Field limit of 131072 characters?
Closed this issue · 3 comments
I am getting _csv.Error: field larger than field limit (131072)
when validating a CLDF dataset.
Sure, I am storing large strings (whole book chapters in mixed markdown/HTML) in a single CSV cell.
If a ChapterTable in a CLDF dataset is not the proper way to store such data, what is?

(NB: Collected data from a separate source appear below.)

DFT results

| crystal | symmetry | system | experiment | theory | shear modulus G [GPa] | E-modulus [GPa] |
|---|---|---|---|---|---|---|
| KLuSe2O8 | R-3 | - | - | r2SCAN | 17.1 | 39 |
| ZrMgS2 | P3m1 | - | - | r2SCAN | 72 | 178 |
| TmRbO2 | R-3m | - | - | PBE | 51 | 127 |
| kesterite SnZnCu2Se4 | - | - | - | r2SCAN | 27 | 71 |
| BaB2O4 | C2/c | - | BaB2O4 (β, R3): shear modulus 11 GPa; BaB2O4 (phase not stated): Young's modulus 30 GPa | r2SCAN | 28 | 74 |
| Au2BaO4 | I4_1/a | - | - | r2SCAN | 34 | 92 |
| Gd3Tm3AuBi2 | P-62m | - | - | r2SCAN | 35 | 89 |
| Ti7Zr2O9 | P-62m | - | - | PBE | 126 | 315 |
| Ni2NaAs2 | I4/mmm | - | - | r2SCAN | 33 | 86 |
| U2VN4 | I4/mmm | - | - | r2SCAN | 116 | 288 |
| PdZnCs2F6 | Fm-3m | - | - | r2SCAN+rVV10 | 37 | 96 |
| InAgTe2 | Pmc2_1 | - | - | r2SCAN+rVV10 | 13 | 36 |
| NpAgKS3 | Cmcm | - | - | r2SCAN | 19.2 | 48 |
| Be5Ni2N2 | Immm | - | - | PBE | 78 | 200 |
| B2 AlOs | - | - | - | PBE | 120.7 | 309 |
| ZrCaN2 | R-3m | - | - | r2SCAN | 133 | 319 |
| CrAmB4 | Cmmm | - | - | r2SCAN | 185 | 415 |
| AlIrTh | P-62m | - | - | r2SCAN | 52 | 137 |
| Ir5Er2B2 | R-3m | - | - | PBE | 96.9 | 253 |
| NiMgO2 | R-3m | - | - | r2SCAN | 118 | 294 |
| Au3Mg | Pmmn | - | - | r2SCAN | 29 | 81 |
| elpasolite ScNaK2F6 | - | - | - | r2SCAN | 28 | 70 |
| YbSr | Fd-3m | - | - | r2SCAN | 8 | 20 |
| ZrNa2Cl6 | Pnnm | - | - | PBE | 4.7 | 12 |
| FeCoNi2Al4 | P4/mmm | - | - | r2SCAN | 108 | 265 |
| GaIn4Ni3Ba | P6/mmm | - | - | r2SCAN | 33 | 82 |
| Al3Pd2NiZr3 | P-62m | - | - | r2SCAN | 68 | 177 |
| Zr3O | R-3c | - | - | r2SCAN | 64 | 166 |
| V3WMn8Al2Si2 | P4/mmm | - | - | r2SCAN | 75 | 188 |
| InCuY | P-62m | nonmagnetic calculation | - | r2SCAN | 48 | 121 |
| Al3CuSc2 | P6_3/mmc | - | - | r2SCAN | 76 | 182 |
| BeNi2Ge2 | Pnma | - | - | r2SCAN | 49 | 132 |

Simulation summary

## amorphous SiO<sub>2</sub> with 4.1×10¹⁴ OH/cm², inhibitor layer of butyltrihydroxysilane (bound by Si(nBu)(OH)3 + H* → SiC4H11O2* + H2O), 1.45 nm² supercell
optB88-vdW//r²SCAN+rVV10 results
remark: r2SCAN+rVV10 missed its lab check on layers' densities and losses; one patch of a glass that a learned potential made; the slab has a lower form
saturation coverage, until sites run out or further molecules gain over 0.5 eV less than the first: 2.8 molecules per nm²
First-principles data

the aluminum iridium oxide Al2IrO6 (P-31m) was studied in r2SCAN+rVV10 (remark: the magnetic order is undecided), where its largest atomic moment equals 1.06 μB and its magnetisation equals 0.00 T.

Within r²SCAN, the (110) facet of PrTh3 intermetallic (Pm-3m) is found to have a surface energy of 1.15 J/m2.

Within r2SCAN+U, the iron titanium oxide Fe11Ti4O20 (C2/c) is found to have a magnetic moment of 1.03 μB/atom.

Within r2SCAN+U, the nickel platinum oxide Ni3PtO5 (Pm) is found to have a formation energy of -1.03 eV/atom.

hexagonal Laves phase NbFe2 was studied in r²SCAN, where its density equals 8.25 g/cm³, its energy above competing phases equals 3 meV/atom, its cohesive energy equals 5.28 eV/atom and its states at Fermi level equals 0.88 per eV per atom.

the thorium tantalum iridium oxide Th2TaIr5O2 (I4/mmm) was studied in r²SCAN, where its shear modulus equals 75 GPa and its Young's modulus equals 199 GPa.

chalcopyrite ZnSiN2 was studied in AFQMC on the volume (with the RPA's size correction), where its volume by AFQMC equals 10.30 Å³ per atom, its correction by AFQMC to the volume equals 0.7 % and its bulk modulus by AFQMC equals 211 GPa.

Within PBEsol, the manganese zinc carbide Mn3Zn3C (Pbcm) is found to have a shear modulus of 83 GPa and a Young's modulus of 209 GPa.

the lanthanum magnesium silicide LaMgSi2 (Cmcm) was studied in r²SCAN, where its shear modulus equals 42 GPa and its Young's modulus equals 106 GPa.

Fe2 Ge1 S8 Zn3 (Pc) was studied in HSE06, where its magnetic moment equals 0.00 μB/atom.

the strontium copper fluoride SrCu2F6 (C2/m) was studied in r²SCAN, where its density equals 4.18 g/cm³, its energy above competing phases equals 48 meV/atom and its cohesive energy equals 4.25 eV/atom.

Within r2SCAN+U, the gadolinium molybdenum oxide GdMo16O44 (P1) is found to have a bulk modulus of 36 GPa.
DFT results

Ag [Im-3m] by EAM (force field) → total-energy difference E − E_R-3m 32.10 meV/atom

Computed values

When Ca2SF2 (P-3m1) (applied [0001]–[1-100] shear of +1.5%) is calculated with hybrid DFT (HSE06), the calculated lowest direct band-gap energy E_dir is 4.773 eV, the strain-induced change in total energy is 0.601 meV atom⁻¹ and the τ_shear is 0.734 GPa.
When trirutile-type MgTa2O6 (+0.8% strain applied along the [110] axis) is calculated with hybrid DFT (HSE06), the calculated lowest direct band-gap energy E_dir is 4.463 eV, the strain-induced change in total energy is 0.835 meV atom⁻¹ and the uniaxial stress (+ tensile, − compressive) is 2.920 GPa. When unstrained MgTa2O6 (P42/mnm) is measured, the band gap is 4.28 eV (absorption edge in optical transmission).
We ran DD-RSH-CAM on scheelite-type ScVO4 (+1% (110) biaxial strain) and found that its calculated lowest direct band-gap energy E_dir is 5.012 eV. In experiments on unstrained ScVO4 (I41/amd), the optical gap is 3.49 eV (77 K, lowest band of the luminescence excitation spectrum).
We ran BEEF-vdW on LaGeNO2 (Imma) and found that its calculated lowest direct band-gap energy E_dir is 0.990 eV.
When YAlO2S (P4mm) is calculated with DSH, the calculated lowest direct band-gap energy E_dir is 5.435 eV.
When Ag3CuCl4 (I-42m) is calculated with PBEsol+U, the calculated lowest direct band-gap energy E_dir is 1.065 eV.
We ran hybrid DFT (HSE06) on ordered AlP0.2As0.6Sb0.2 (Imm2) and found that its calculated lowest direct band-gap energy E_dir is 1.813 eV.
When ordered In0.75Al0.25As0.25Sb0.75 (Pm) is calculated with r2SCAN+D3(BJ)-ATM (remark: doubtful: the gap is so narrow that the bands may be crossed or inverted), the calculated lowest direct band-gap energy E_dir is 0.072 eV.
When ordered Ge0.25Si0.75 (Pmmn) is calculated with DFT (r2SCAN), the calculated lowest direct band-gap energy E_dir is 0.900 eV.
When CdN6 (C2) is calculated with HISS+SOC, the calculated lowest direct band-gap energy E_dir is 4.781 eV.
We ran TPSS on RbIn2TlSe4 (P-6m2) (-2% (10-10) biaxial strain) and found that its calculated lowest direct band-gap energy E_dir is 1.118 eV.
When YCuSnSe2S (Cc) is calculated with hybrid DFT (HSE06), the calculated lowest direct band-gap energy E_dir is 2.276 eV.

First-principles data

La₂Y₂N₃F₃ in Pm, No. 6, Sr incorporated on the La sublattice (Sr_La) (next to 4 F and 3 N), 25% Sr substitution / DFT (PBEsol) (remark: doubtful) / total magnetization of the cell 0.114 Bohr magnetons / highest spin magnetic moment among all atomic sites 0.029 Bohr magnetons
tetragonal GeO₂(001) slab, 7.3 Å thick / DFT (PBEsol) / E_vac − E_CBM 6.6 eV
monoclinic (P21/c) Hf0.5Zr0.5O2 with Mg on 3.12% of the cation sites and compensating vacancies on 1.56% of the O sites, clamped to the polar phase's (111) plane at -2% biaxial strain, in its own lowest orientation, one quasi-random Zr16Hf15MgO63 cell; HSE06 on r2SCAN+rVV10 geometries (remark: not checked against measurements; the monoclinic phase is strongly distorted); energy relative to the polar Pca21 film -15.9 meV per formula unit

1T-ZrTe2 [P-3m1], +2.4% shear strain between [11-20] and [1-100] by r²SCAN+D3(BJ) → density of states within about 0.2 eV of the Fermi level 0.227 states/eV per atom, mean Fermi velocity 3.968 10⁵ m/s, energy relative to the unstrained cell 1.754 meV/atom, shear stress 0.760 GPa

DFT results

HISS run on InAl2P3 (space group Cc), (010) surface, 11.9 Å film finished: E_vac − E_CBM = 3.96 eV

HfLi3CuZn (R3m)
functional: PBEsol
volume per atom: 14.2 Å3/atom

BaCa2MgO (P4/mmm)
functional: OFR2
volume per atom: 27.0 Å3/atom

Ti4CSb2P (P-3m1)
functional: PBEsol
E_form: -0.82 eV atom⁻¹

Lu (P63/mmc), +3% biaxial strain in the (11-20) plane
functional: BLYP
remark: without LO-TO splitting
highest-frequency Γ mode without LO–TO splitting: 96 cm-1

Ag3Zn2Al (Cmmm)
functional: PBEsol+D3(BJ)
remark: doubtful: it includes the strain energy of another functional's geometry
E_form: -0.07 eV atom⁻¹

Ba2Mg2Bi2O (P6_3/mmc)
functional: PBEsol
electron effective mass: 0.25 m_0

Ga3Al2BN6 (P3m1)
functional: HISS
electron effective mass: 0.36 m_0

C15 TaCr2, +1% uniaxial strain along [111]
functional: PET-OMAD-S (machine-learned potential)
volume per atom: 13.5 Å3/atom
experimental value: unstrained TaCr2 (P63/mmc): volume = 14.11 Å³/atom (diffraction)

ZrFeRhGa (F-43m), at 3 GPa
functional: SCAN
computed Eg: 0.34 eV

ordered Mg0.6Zn0.2Cd0.2 (Cm)
functional: HSE06
density of states within about 0.4 eV of the Fermi energy: 0.281 states/eV per atom
Γ-point frequency of the computational cell's topmost phonon branch: 283.9 cm-1

CdZn3S2Se2 (P3m1)
functional: PBEsol
hole conductivity effective mass (directional harmonic mean): 0.288 m_0
Voigt–Reuss–Hill shear modulus: 25.81 GPa
E_Hill: 68.53 GPa
elastic stiffness constant C11: 101.5 GPa
elastic stiffness constant C12: 50.77 GPa

ZrTiNbAu (P4mm)
functional: r²SCAN
lowest zone-centre optic mode frequency (negative when imaginary): 103.5 cm-1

If that is the proper way and this is not supposed to happen:
import sys
csv.field_size_limit(sys.maxsize)
The cldf
command has an option to enlarge field size limit, see
$ cldf -h
usage: cldf [-h] [--log-level LOG_LEVEL] [-z FIELD_SIZE_LIMIT] COMMAND ...
optional arguments:
-h, --help show this help message and exit
--log-level LOG_LEVEL
log level [ERROR|WARN|INFO|DEBUG] (default: 20)
-z FIELD_SIZE_LIMIT, --maxfieldsize FIELD_SIZE_LIMIT
Maximum length of a single field in any input CSV
file. (default: 131072)
I thought about making a larger value the default, but this would have meant
- overriding Python's default
- potentially removing a check that is often useful (e.g. when using the wrong cell delimiter for reading).
If you call Dataset.validate
from Python code, then yes, explicitly setting field size limit via csv.field_size_limit
would be the recommended way.
The
cldf
command has an option to enlarge field size limit, see$ cldf -h usage: cldf [-h] [--log-level LOG_LEVEL] [-z FIELD_SIZE_LIMIT] COMMAND ... optional arguments: -h, --help show this help message and exit --log-level LOG_LEVEL log level [ERROR|WARN|INFO|DEBUG] (default: 20) -z FIELD_SIZE_LIMIT, --maxfieldsize FIELD_SIZE_LIMIT Maximum length of a single field in any input CSV file. (default: 131072)
Ah, I didn't even check there. Thanks!